The next stage of Bible Translation needs to be dramatically deprofessionalized if the remaining Scriptures are to be translated. The challenge is in determining how we might involve many more passionate people in the work while still providing technical and subject matter expert support to a broadening base of workers engaged in translation. To do this, an integrated, AI-enabled platform is needed where they can do their work, utilize the latest technology and get access to the support needed. Serval will meet translation workers at their point of need and equip developers with a common framework to provide needed expertise and help.
Serval makes the jump from a collection of disparate AI and Natural Language Processing (NLP) tools to an integrated platform, where the platform consists of components along with reference UI integrations in Scripture Forge. More specifically, the solution proposed brings together multiple AI and NLP technologies developed at SIL into a common API that enables incremental and batch machine translation (MT) and AI-enabled quality estimation (QE) for Bible content.
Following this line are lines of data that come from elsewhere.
Q: What does r²SCAN give for In₂MnRh₃ (P3̄m1, trigonal)?
A: The mean Bader basin volume (Mn) is 11.1 Å³, the mean Bader basin volume (Rh) is 17.9 Å³ and the mean Bader basin volume (In) is 14.6 Å³.

Task: estimate the r²SCAN result for Na₂O₃Ti (C2/c, monoclinic).
Answer: mean Bader basin volume (Na) 8.5 Å³, mean Bader basin volume (Ti) 7.8 Å³ and mean Bader basin volume (O) 18.2 Å³

Task: estimate the r²SCAN result for C₅HfTa₅ (C2/m, monoclinic).
Answer: mean Bader basin volume (Hf) 10.3 Å³, mean Bader basin volume (Ta) 12.9 Å³ and mean Bader basin volume (C) 11.7 Å³

Task: estimate the r2SCAN+U result for BaSrCu₃CmO₇ (Pmm2, orthorhombic).
Answer: mean Bader basin volume (Ba) 22.0 Å³, mean Bader basin volume (Sr) 16.9 Å³, mean Bader basin volume (Cu) 10.4 Å³, mean Bader basin volume (Cm) 15.4 Å³ and mean Bader basin volume (O) 12.3 Å³

Q: What does r²SCAN give for Ba₈N₈Ru₃ (C2/m, monoclinic)?
A: The mean Bader basin volume (Ba) is 27.3 Å³, the mean Bader basin volume (Ru) is 25.3 Å³ and the mean Bader basin volume (N) is 17.3 Å³.

Q: What does r²SCAN give for Sr3RuO6 (P1)?
A: The mean Bader basin volume (Sr) is 16.1 Å³, the mean Bader basin volume (Ru) is 9.3 Å³ and the mean Bader basin volume (O) is 13.7 Å³.

Q: What does r²SCAN give for Pt₂Y₅ (C2/c, monoclinic)?
A: The mean Bader basin volume (Y) is 21.4 Å³ and the mean Bader basin volume (Pt) is 42.0 Å³.

Task: estimate the r²SCAN result for CSe₃Y₄ (I4/mmm, tetragonal).
Answer: mean Bader basin volume (Y) 15.7 Å³, mean Bader basin volume (C) 24.4 Å³ and mean Bader basin volume (Se) 30.7 Å³

Task: estimate the r²SCAN result for AgCSc₂ (R3̄m, rhombohedral).
Answer: mean Bader basin volume (Sc) 11.0 Å³, mean Bader basin volume (Ag) 29.0 Å³ and mean Bader basin volume (C) 17.8 Å³

Q: What does r²SCAN give for Hf₂Sc₃Zn₃ (Immm, orthorhombic)?
A: The mean Bader basin volume (Sc) is 12.5 Å³, the mean Bader basin volume (Hf) is 23.3 Å³ and the mean Bader basin volume (Zn) is 24.0 Å³.

Q: What does r²SCAN give for Ru₅SiV₂ (Pbam, orthorhombic)?
A: The mean Bader basin volume (V) is 8.8 Å³, the mean Bader basin volume (Ru) is 15.5 Å³ and the mean Bader basin volume (Si) is 10.1 Å³.

Task: estimate the r²SCAN result for Ni₂Pt₅Ta (Pbam, orthorhombic).
Answer: mean Bader basin volume (Ta) 11.5 Å³, mean Bader basin volume (Ni) 10.5 Å³ and mean Bader basin volume (Pt) 16.6 Å³

Q: What does r²SCAN give for VPd6Au (P4/mmm)?
A: The mean Bader basin volume (V) is 9.8 Å³, the mean Bader basin volume (Pd) is 15.4 Å³ and the mean Bader basin volume (Au) is 17.5 Å³.

Q: What does r²SCAN give for SrHgZnF6 (P-31c)?
A: The mean Bader basin volume (Sr) is 17.9 Å³, the mean Bader basin volume (Hg) is 18.9 Å³, the mean Bader basin volume (Zn) is 8.5 Å³ and the mean Bader basin volume (F) is 16.0 Å³.

Task: estimate the r2SCAN+rVV10 result for chromyl fluoride (P2₁/c, monoclinic).
Answer: mean Bader basin volume (Cr) 6.4 Å³, mean Bader basin volume (O) 14.9 Å³ and mean Bader basin volume (F) 12.5 Å³

Task: estimate the r²SCAN result for Ag₂MgSn₂Sr (P3̄m1, trigonal).
Answer: mean Bader basin volume (Sr) 21.1 Å³, mean Bader basin volume (Mg) 6.8 Å³, mean Bader basin volume (Ag) 26.4 Å³ and mean Bader basin volume (Sn) 33.7 Å³

Task: estimate the r²SCAN result for B₇CrHo₃ (Cmcm, orthorhombic).
Answer: mean Bader basin volume (Ho) 14.3 Å³, mean Bader basin volume (Cr) 9.6 Å³ and mean Bader basin volume (B) 10.4 Å³

Task: estimate the r²SCAN result for NiPd5Pt6 (Immm).
Answer: mean Bader basin volume (Ni) 10.2 Å³, mean Bader basin volume (Pd) 13.9 Å³ and mean Bader basin volume (Pt) 16.4 Å³

Task: estimate the r²SCAN result for NaO₅TiV (C2/c, monoclinic).
Answer: mean Bader basin volume (Na) 8.7 Å³, mean Bader basin volume (Ti) 6.9 Å³, mean Bader basin volume (V) 7.4 Å³ and mean Bader basin volume (O) 15.2 Å³

Q: What does r²SCAN give for PtScSi (P6̄m2, hexagonal)?
A: The mean Bader basin volume (Sc) is 10.3 Å³, the mean Bader basin volume (Pt) is 24.3 Å³ and the mean Bader basin volume (Si) is 15.4 Å³.

Q: What does r²SCAN give for FeMgRh₂ (P4/mmm, tetragonal)?
A: The mean Bader basin volume (Mg) is 4.8 Å³, the mean Bader basin volume (Fe) is 11.1 Å³ and the mean Bader basin volume (Rh) is 19.8 Å³.

Q: What does r²SCAN give for CuIn₃Pt₂Y₃ (P6̄2m, hexagonal)?
A: The mean Bader basin volume (Y) is 15.3 Å³, the mean Bader basin volume (Pt) is 28.8 Å³, the mean Bader basin volume (Cu) is 17.9 Å³ and the mean Bader basin volume (In) is 23.4 Å³.

Task: estimate the r2SCAN+rVV10 result for AsBrCdHg (Pmma, orthorhombic).
Answer: mean Bader basin volume (Hg) 30.3 Å³, mean Bader basin volume (Cd) 23.0 Å³, mean Bader basin volume (As) 30.1 Å³ and mean Bader basin volume (Br) 37.9 Å³

Q: What does r2SCAN+rVV10 give for Cl₃Cs₂IPb (I4mm, tetragonal)?
A: The mean Bader basin volume (Cs) is 41.3 Å³, the mean Bader basin volume (Pb) is 23.1 Å³, the mean Bader basin volume (I) is 59.2 Å³ and the mean Bader basin volume (Cl) is 36.1 Å³.

Task: estimate the r²SCAN result for Ga₂MgRu₄Sc (P4/mmm, tetragonal).
Answer: mean Bader basin volume (Sc) 9.3 Å³, mean Bader basin volume (Mg) 4.8 Å³, mean Bader basin volume (Ru) 19.1 Å³ and mean Bader basin volume (Ga) 12.7 Å³

Q: What does r2SCAN+rVV10 give for LaCmPo6 (Amm2)?
A: The mean Bader basin volume (La) is 23.5 Å³, the mean Bader basin volume (Cm) is 22.6 Å³ and the mean Bader basin volume (Po) is 38.5 Å³.

Q: What does r²SCAN give for AcAmN2 (R-3m)?
A: The mean Bader basin volume (Ac) is 22.6 Å³, the mean Bader basin volume (Am) is 18.7 Å³ and the mean Bader basin volume (N) is 15.5 Å³.

Q: What does r²SCAN give for HfNb₂Ta₄ (Ama2, orthorhombic)?
A: The mean Bader basin volume (Hf) is 15.8 Å³, the mean Bader basin volume (Ta) is 20.4 Å³ and the mean Bader basin volume (Nb) is 17.4 Å³.

Task: estimate the r2SCAN+rVV10 result for P₄Ra₃ (Fdd2, orthorhombic).
Answer: mean Bader basin volume (Ra) 32.7 Å³ and mean Bader basin volume (P) 31.8 Å³

Q: What does r²SCAN give for CaIn₅La₂Sc₂ (P4/mbm, tetragonal)?
A: The mean Bader basin volume (Ca) is 15.2 Å³, the mean Bader basin volume (La) is 27.9 Å³, the mean Bader basin volume (Sc) is 14.1 Å³ and the mean Bader basin volume (In) is 34.3 Å³.

Q: What does r2SCAN+rVV10 give for ZrTe3 (P21/m)?
A: The mean Bader basin volume (Zr) is 14.9 Å³ and the mean Bader basin volume (Te) is 34.4 Å³.

Q: What does r²SCAN give for Au₆CuMg (P4/mmm, tetragonal)?
A: The mean Bader basin volume (Mg) is 5.5 Å³, the mean Bader basin volume (Cu) is 11.7 Å³ and the mean Bader basin volume (Au) is 19.4 Å³.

First-principles data

According to DFT (r2SCAN), B4N3P (Amm2) has an a of 2.730 Å, a b lattice parameter of 5.525 Å, a lattice constant c of 7.795 Å, a volumetric mass density of 3.283 g/cc and a mean nearest-neighbour (NN) spacing of 1.634 Å.
At the hybrid DFT (HSE06) level, CsBe4As3 (P4/mmm) (uniaxial strain ε = -3% along [001]) shows an a of 3.813 Å, a lattice constant c of 10.09 Å, a volumetric mass density of 4.457 g/cc, a mean nearest-neighbour (NN) spacing of 2.439 Å, a distance from beryllium to the closest atom in its first coordination shell of 2.251 Å and a maximum first-shell bond length around beryllium of 2.870 Å.
At the DFT (r2SCAN) level, Sc4Pd3In (R-3m) shows an a of 4.754 Å, a lattice constant c of 23.27 Å, a volumetric mass density of 6.714 g/cc and a mean nearest-neighbour (NN) spacing of 2.821 Å.
At the r²SCAN+D3(BJ) level, C12H8O4S4 (C2221) (+1.2% biaxial strain in the (001) plane) shows an a of 3.984 Å, a b lattice parameter of 30.12 Å, a lattice constant c of 10.21 Å, a volumetric mass density of 1.868 g/cc, a mean nearest-neighbour (NN) spacing of 1.263 Å and a distance from oxygen to the closest atom in its first coordination shell of 0.973 Å. Experiment gives C12H8O4S4 (C2221) a = 3.999, b = 29.96, c = 10.493 Å (293 K, diffraction, on the paper's own axes).
According to DFT (r2SCAN), LaCoH5 (Immm) (under an applied pressure of 4 GPa) has an a of 3.760 Å, a b lattice parameter of 4.769 Å, a lattice constant c of 6.593 Å, a volumetric mass density of 5.699 g/cc, a mean nearest-neighbour (NN) spacing of 1.706 Å and a distance from hydrogen to the closest atom in its first coordination shell of 1.536 Å.
According to DFT (r2SCAN), Si3As4 (P-43m) (uniaxial strain ε = -4.5% along [111]) has an a of 5.282 Å, a volumetric mass density of 4.336 g/cc, a mean nearest-neighbour (NN) spacing of 2.357 Å, a distance from arsenic to the closest atom in its first coordination shell of 2.348 Å, a maximum first-shell bond length around arsenic of 2.410 Å and a mean transverse normal strain of 0.922 %.
At the r²SCAN+rVV10 level, MoOBr2 (C2/m) (+3.6% biaxial strain in the (100) plane) shows an a of 13.48 Å, a b lattice parameter of 3.902 Å, a lattice constant c of 7.067 Å, a volumetric mass density of 5.056 g/cc, a mean nearest-neighbour (NN) spacing of 2.272 Å and a distance from oxygen to the closest atom in its first coordination shell of 1.951 Å.
At the DFT (PBEsol) level, ferruccite (sodium tetrafluoroborate) (uniaxial strain ε = -1.2% along [001]) shows an a of 6.829 Å, a b lattice parameter of 6.194 Å, a lattice constant c of 6.752 Å, a volumetric mass density of 2.553 g/cc, a mean nearest-neighbour (NN) spacing of 1.553 Å and a distance from sodium to the closest atom in its first coordination shell of 2.270 Å. As measured, NaBF4 (Cmcm) has a = 6.842, b = 6.272, c = 6.795 Å (293 K, synchrotron powder XRD, on the paper's own axes). As measured, unstrained NaBF4 (orthorhombic, Cmcm) has a density of 2.47 g/cm³ (293 K).
At the hybrid DFT (HSE06) level, cesium dichlorobromide (P63/mmc) ((0001) in-plane biaxial strain of +3%) shows an a of 5.880 Å, a lattice constant c of 14.25 Å, a volumetric mass density of 2.207 g/cc, a mean nearest-neighbour (NN) spacing of 2.689 Å, a distance from bromine to the closest atom in its first coordination shell of 2.388 Å and a maximum first-shell bond length around bromine of 2.388 Å.
At the DFT (r2SCAN) level, SnGe14Si (P3m1) shows an a of 4.034 Å, a lattice constant c of 26.53 Å, a volumetric mass density of 5.168 g/cc and a mean nearest-neighbour (NN) spacing of 2.458 Å.
At the DFT (r2SCAN) level, Co3Ni (I4/mmm) (uniaxial strain ε = -1% along [110]) shows an a of 3.487 Å, a lattice constant c of 13.98 Å, a volumetric mass density of 9.202 g/cc, a mean nearest-neighbour (NN) spacing of 2.455 Å, a distance from nickel to the closest atom in its first coordination shell of 2.455 Å and a maximum first-shell bond length around nickel of 2.476 Å.
At the hybrid DFT (HSE06) level, InAl3As3Sb (Amm2) shows an a of 4.170 Å, a b lattice parameter of 8.351 Å, a lattice constant c of 11.82 Å, a volumetric mass density of 4.376 g/cc and a mean nearest-neighbour (NN) spacing of 2.499 Å.
According to DFT (r2SCAN), Y2AsSb (P3m1) (under an applied pressure of 6 GPa) has an a of 4.105 Å, a lattice constant c of 14.08 Å, a volumetric mass density of 6.052 g/cc, a mean nearest-neighbour (NN) spacing of 2.923 Å, a distance from arsenic to the closest atom in its first coordination shell of 2.848 Å and a maximum first-shell bond length around arsenic of 2.935 Å.
According to DFT (r2SCAN), Zn8SeTe7 (Pmm2) has an a of 4.287 Å, a b lattice parameter of 8.577 Å, a lattice constant c of 12.09 Å, a volumetric mass density of 5.586 g/cc, a mean nearest-neighbour (NN) spacing of 2.598 Å and a distance from zinc to the closest atom in its first coordination shell of 2.492 Å.
At the DFT (r2SCAN) level, NbGe (Immm) (+1.5% uniaxial strain along [100]) shows an a of 3.479 Å, a b lattice parameter of 5.180 Å, a lattice constant c of 7.898 Å, a volumetric mass density of 7.724 g/cc, a mean nearest-neighbour (NN) spacing of 2.583 Å and a distance from germanium to the closest atom in its first coordination shell of 2.479 Å.
According to DFT (r2SCAN), Ru3Pt (Imm2) has an a of 2.726 Å, a b lattice parameter of 8.657 Å, a lattice constant c of 4.721 Å, a volumetric mass density of 14.86 g/cc, a mean nearest-neighbour (NN) spacing of 2.651 Å and a distance from ruthenium to the closest atom in its first coordination shell of 2.648 Å.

The main Serval components/features are:
- An open source REST API that enables the incremental machine translation, batch translation, and quality estimation functionality
- Open source engines powering the REST API to enable incremental machine translation, batch translation, and quality estimation functionality for Bible translators
- Integrations of the REST API functionality in the Scripture Forge offering/application such that incremental machine translation, batch translation, and quality estimation is surfaced in at least one place/way in the Scripture Forge user interface
- Tutorials or other training materials that will help new users adopt an augmented translation process via the Scripture Forge integrations
- Material on the tools.bible website pointing to and explaining the Scripture Forge integrations Initial hosting/deployment of the REST API (and initial engines) along with the enhanced/upgraded Scripture Forge UI
Details of each of the initial incremental machine translation, batch translation, and quality estimation functionalities is included below:
- Incremental/ Online Machine Translation (MT): This functionality will allow an initial machine translation model to be updated incrementally (or “online”) as a translator draft, which is a form of “active” learning. Suggestions from this kind of machine translation can be used for granular translation suggestions within the drafting process. This functionality will initially use Statistical Machine Translation (SMT) technology, with particular relevance to related language adaptation projects. Later on in 2023 Neural Machine Translation (NMT) technology will come online as an option to power incremental MT. The incremental MT implementation will be relevant to forward translation.
- Batch Machine Translation (MT) - This functionality will allow users to translate large “batches” of draft material. Initially, the engine will use Neural Machine Translation (NMT) technology suited to generate whole back translation drafts. Currently, these batch processes are rather manual, but this project will operationalize them and introduce automation to make the process accessible to non-technical users.
- Translation Quality Estimation (QE) - This functionality will allow users to provide a draft translation as input and get various indications of the quality of the translation as output. Initially, the engine powering this functionality will use the techniques developed in the Augmented Quality Assessment (AQuA) project, which can provide numerical scores, flags, or notes to translators indicative of accuracy, naturalness, and clarity.